SELECTED EXCERPT -
--- START ---
Posted by Thinker on December 13, 2003 at 20:03:27

In Reply to: No one threatened to break our arms posted by Oldtimer on December 13, 2003 at 19:20:35:

You don't need guns when you've got someone's soul captive. That was my point. The force and coercion we are talking about was NOT "merely" losing a job or losing the trust of your colleagues -- you can always get another job.

We are talking about people taking spirtual authority over you. You are dealing with minds/souls that were worn down. We are talking about the possibility of losing your children forever as they are spirited away by your obedient sold-out partner, into selah conditions in some unknown country. We are talking about having burned our bridges and pissed off our relatives and not being able to go back to them, having no outside help. You're talking about in many cases, your parents being the whole reason you escaped to join a cult in the first place, and losing contact with them for decades. The fact is we believed our parents were systemites to be used and discarded. You are talking about a time when cult awareness was minimal, and resources/support for people exiting virtually non-existant.

We are talking about many of us joining as teenagers who didn't know better. Some of us did not grow up in normal homes to start with, and couldn't rationally define abuse as abuse. Heck some of us being that young never even had occasion to discuss "abuse." Then with the F. having a 100% monopoly on information and input, taught that something abusive was normal and even scriptural, and just that the rest of the world couldn't catch up with God's true mind about these things, most of us believed it.

We are talking "The girl who wouldn't" "IRFers beware." Stockholm syndrome. We are talking REAL fear, fear of your plane crashing when you leave.

All the 'normal' parameters which should have been available were dissolved, we were in a different paradigm. We were placed in situations where we had to make choices to survive the mental/emotional/spiritual abuse. Of course, we were the ones who went and surrendered ourselves to false shepherds, so we have ourselves to blame. But the surrendering is real. The control and authority someone can have over you is real. I consider my time in the F. as when I was temporarily insane. I am thankful that some semblance of rational thinking was intact in my case, and I didn't do anything serious to hurt anyone other than I was conned into paying tithes and supporting the machine. But it could easily be me, now looking back shamefully, and realizing I did all this unexplainable stuff.
--- END ---
In the post, what does the writer say they were conned into doing?

EXTRACTED ENTRIES -
--- START ---
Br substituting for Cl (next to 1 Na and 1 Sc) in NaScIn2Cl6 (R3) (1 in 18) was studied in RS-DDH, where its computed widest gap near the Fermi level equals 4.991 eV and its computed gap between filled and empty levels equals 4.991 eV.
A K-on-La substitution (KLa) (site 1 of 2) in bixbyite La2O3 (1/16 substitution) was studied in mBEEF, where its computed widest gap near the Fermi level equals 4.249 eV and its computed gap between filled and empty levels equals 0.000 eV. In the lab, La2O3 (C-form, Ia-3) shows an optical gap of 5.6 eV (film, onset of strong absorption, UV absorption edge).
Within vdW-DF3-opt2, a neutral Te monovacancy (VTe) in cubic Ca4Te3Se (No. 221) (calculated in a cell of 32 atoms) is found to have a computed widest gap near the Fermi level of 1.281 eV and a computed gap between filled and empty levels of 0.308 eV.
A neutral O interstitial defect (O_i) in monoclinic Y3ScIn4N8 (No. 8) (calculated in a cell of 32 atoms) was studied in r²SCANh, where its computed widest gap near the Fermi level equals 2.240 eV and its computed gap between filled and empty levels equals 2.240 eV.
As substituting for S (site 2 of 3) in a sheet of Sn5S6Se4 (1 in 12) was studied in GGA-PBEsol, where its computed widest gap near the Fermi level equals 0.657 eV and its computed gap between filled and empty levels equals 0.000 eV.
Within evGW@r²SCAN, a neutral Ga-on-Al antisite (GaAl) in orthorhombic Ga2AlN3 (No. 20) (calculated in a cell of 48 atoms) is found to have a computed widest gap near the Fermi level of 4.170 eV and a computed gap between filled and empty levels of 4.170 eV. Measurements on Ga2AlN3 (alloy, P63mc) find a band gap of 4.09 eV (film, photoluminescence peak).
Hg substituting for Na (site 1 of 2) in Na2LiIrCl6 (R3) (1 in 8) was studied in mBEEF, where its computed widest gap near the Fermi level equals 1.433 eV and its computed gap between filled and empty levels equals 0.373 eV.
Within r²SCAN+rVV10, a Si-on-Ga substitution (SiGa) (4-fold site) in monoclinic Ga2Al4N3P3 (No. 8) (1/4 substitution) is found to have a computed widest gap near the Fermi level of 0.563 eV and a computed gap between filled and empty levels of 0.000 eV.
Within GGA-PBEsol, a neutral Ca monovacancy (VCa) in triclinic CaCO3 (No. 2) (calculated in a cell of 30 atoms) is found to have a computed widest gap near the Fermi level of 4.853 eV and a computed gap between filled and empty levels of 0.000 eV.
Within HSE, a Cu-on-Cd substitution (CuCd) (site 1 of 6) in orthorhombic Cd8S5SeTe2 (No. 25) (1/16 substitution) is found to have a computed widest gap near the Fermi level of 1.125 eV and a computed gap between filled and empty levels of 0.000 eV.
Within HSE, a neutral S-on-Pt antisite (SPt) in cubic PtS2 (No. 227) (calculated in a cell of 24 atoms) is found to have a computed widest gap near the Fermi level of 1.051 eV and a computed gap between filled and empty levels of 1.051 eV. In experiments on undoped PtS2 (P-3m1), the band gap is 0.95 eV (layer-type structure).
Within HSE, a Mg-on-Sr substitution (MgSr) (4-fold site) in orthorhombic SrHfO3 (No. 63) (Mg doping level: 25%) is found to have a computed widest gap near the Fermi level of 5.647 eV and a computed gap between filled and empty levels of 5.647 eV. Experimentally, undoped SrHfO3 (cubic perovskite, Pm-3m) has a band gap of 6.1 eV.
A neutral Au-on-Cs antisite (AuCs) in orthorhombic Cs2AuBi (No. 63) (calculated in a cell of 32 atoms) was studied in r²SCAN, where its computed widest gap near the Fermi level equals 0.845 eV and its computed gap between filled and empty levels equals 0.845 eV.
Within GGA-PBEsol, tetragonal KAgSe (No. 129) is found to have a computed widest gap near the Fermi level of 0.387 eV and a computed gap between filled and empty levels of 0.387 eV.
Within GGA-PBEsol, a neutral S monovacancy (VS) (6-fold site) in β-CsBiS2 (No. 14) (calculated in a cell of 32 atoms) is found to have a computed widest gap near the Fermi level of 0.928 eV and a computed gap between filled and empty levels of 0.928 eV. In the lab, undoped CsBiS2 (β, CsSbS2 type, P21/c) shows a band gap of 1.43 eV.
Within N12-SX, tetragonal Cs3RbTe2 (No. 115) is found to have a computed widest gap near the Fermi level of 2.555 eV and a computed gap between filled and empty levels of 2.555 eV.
--- END ---
--- START ---
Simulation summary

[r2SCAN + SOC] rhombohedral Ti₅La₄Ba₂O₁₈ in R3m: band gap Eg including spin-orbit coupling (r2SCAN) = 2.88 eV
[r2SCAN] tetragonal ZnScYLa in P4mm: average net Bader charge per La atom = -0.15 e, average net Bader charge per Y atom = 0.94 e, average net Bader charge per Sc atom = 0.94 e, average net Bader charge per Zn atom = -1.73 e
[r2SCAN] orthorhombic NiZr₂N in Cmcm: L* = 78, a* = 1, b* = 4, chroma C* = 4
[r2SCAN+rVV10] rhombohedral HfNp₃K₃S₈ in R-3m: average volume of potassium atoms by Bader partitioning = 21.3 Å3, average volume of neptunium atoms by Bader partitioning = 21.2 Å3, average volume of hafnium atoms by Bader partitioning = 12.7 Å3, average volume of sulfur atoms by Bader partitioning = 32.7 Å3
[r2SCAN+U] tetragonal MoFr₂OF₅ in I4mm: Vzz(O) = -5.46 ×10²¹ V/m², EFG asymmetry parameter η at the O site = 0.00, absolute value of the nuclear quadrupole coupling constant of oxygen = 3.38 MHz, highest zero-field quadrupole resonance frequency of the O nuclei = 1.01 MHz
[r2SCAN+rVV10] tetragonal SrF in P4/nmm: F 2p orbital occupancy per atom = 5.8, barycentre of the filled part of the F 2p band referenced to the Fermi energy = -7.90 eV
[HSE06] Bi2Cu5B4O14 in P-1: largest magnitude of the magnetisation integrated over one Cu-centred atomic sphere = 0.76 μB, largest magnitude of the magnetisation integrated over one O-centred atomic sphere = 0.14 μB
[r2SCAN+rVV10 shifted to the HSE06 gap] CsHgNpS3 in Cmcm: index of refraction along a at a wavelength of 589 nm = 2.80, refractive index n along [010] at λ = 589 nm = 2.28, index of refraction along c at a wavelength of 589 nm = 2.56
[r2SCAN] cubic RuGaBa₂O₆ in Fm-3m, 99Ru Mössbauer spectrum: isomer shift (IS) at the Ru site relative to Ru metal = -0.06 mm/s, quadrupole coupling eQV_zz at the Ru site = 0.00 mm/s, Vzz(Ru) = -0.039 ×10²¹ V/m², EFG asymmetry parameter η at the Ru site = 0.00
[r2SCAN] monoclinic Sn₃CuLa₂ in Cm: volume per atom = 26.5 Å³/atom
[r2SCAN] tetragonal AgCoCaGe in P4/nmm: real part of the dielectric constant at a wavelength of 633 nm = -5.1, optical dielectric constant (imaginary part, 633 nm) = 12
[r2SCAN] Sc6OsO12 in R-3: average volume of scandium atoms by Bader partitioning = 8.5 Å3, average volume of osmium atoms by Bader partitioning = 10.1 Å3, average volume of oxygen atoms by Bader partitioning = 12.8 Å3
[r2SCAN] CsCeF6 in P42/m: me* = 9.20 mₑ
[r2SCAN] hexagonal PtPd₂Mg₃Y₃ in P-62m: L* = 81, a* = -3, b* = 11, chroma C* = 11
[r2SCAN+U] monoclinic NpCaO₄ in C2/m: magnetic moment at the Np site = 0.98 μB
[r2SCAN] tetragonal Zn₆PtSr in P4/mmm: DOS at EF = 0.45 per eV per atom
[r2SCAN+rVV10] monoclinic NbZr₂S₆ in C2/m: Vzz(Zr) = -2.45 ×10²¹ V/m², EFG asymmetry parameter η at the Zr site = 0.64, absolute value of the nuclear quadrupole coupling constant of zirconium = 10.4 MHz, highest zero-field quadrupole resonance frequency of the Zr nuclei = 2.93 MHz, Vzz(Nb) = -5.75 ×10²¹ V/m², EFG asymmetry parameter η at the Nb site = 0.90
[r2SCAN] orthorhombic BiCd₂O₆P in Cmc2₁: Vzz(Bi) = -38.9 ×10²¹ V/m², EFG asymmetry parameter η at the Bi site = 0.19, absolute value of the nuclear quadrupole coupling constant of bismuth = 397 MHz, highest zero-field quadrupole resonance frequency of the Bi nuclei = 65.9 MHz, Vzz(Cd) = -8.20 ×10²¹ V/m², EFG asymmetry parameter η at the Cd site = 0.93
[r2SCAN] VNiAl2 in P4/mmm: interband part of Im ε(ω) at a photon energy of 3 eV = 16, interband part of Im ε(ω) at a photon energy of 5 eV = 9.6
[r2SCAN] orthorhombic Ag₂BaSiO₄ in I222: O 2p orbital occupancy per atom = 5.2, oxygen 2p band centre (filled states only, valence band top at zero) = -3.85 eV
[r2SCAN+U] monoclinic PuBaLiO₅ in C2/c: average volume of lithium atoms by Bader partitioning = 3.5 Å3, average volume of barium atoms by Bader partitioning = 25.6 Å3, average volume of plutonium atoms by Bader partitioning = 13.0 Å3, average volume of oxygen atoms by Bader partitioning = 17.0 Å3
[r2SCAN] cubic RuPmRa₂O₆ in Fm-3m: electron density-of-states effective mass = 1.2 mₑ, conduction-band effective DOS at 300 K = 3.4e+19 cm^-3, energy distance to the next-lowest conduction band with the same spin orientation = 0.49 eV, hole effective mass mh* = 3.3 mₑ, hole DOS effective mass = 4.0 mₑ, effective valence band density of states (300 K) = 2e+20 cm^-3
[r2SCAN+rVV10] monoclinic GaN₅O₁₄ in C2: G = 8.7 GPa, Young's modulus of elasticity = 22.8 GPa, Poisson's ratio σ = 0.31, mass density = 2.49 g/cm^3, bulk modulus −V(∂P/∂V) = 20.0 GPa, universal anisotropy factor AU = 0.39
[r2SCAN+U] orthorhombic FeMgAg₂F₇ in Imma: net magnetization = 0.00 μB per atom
--- END ---
OUTPUT FOR THIS TASK -
Paying tithes and supporting the machine.